Tally the lines below that contain the word "r²SCAN". Only the total should be given.

:::

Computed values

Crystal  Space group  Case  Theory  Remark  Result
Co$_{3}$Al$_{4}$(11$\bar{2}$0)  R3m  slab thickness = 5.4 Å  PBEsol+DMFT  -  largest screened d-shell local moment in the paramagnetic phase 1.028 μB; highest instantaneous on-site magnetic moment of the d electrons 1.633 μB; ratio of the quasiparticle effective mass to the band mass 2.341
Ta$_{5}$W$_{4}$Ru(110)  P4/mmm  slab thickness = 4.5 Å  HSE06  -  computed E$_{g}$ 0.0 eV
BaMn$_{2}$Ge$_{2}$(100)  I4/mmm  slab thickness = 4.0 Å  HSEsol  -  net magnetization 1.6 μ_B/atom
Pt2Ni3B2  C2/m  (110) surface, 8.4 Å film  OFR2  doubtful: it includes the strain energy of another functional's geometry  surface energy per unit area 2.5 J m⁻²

:::

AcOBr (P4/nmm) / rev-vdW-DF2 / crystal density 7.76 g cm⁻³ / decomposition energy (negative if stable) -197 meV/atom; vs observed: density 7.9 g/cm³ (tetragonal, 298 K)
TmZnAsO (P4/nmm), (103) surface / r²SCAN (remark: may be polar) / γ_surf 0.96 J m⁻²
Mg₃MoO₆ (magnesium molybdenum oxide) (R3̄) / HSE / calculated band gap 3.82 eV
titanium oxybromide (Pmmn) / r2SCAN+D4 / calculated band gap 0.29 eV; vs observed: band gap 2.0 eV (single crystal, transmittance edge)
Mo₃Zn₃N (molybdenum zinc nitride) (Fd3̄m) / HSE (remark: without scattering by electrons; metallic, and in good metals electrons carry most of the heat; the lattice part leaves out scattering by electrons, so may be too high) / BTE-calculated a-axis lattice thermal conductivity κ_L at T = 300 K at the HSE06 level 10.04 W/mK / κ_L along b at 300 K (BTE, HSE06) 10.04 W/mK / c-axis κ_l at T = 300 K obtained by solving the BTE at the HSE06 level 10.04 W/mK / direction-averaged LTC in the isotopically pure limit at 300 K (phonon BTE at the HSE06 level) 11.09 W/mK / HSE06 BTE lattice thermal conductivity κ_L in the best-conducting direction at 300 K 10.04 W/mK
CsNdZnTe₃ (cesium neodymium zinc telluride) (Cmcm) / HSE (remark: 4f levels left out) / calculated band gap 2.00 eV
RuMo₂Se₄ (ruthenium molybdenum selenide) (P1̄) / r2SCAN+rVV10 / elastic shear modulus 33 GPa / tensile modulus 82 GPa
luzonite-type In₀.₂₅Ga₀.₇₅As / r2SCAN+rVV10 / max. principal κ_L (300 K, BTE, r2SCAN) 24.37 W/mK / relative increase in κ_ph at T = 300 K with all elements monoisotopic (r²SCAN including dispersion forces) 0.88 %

:::

#### [RESULT OF THE EXERCISE]
2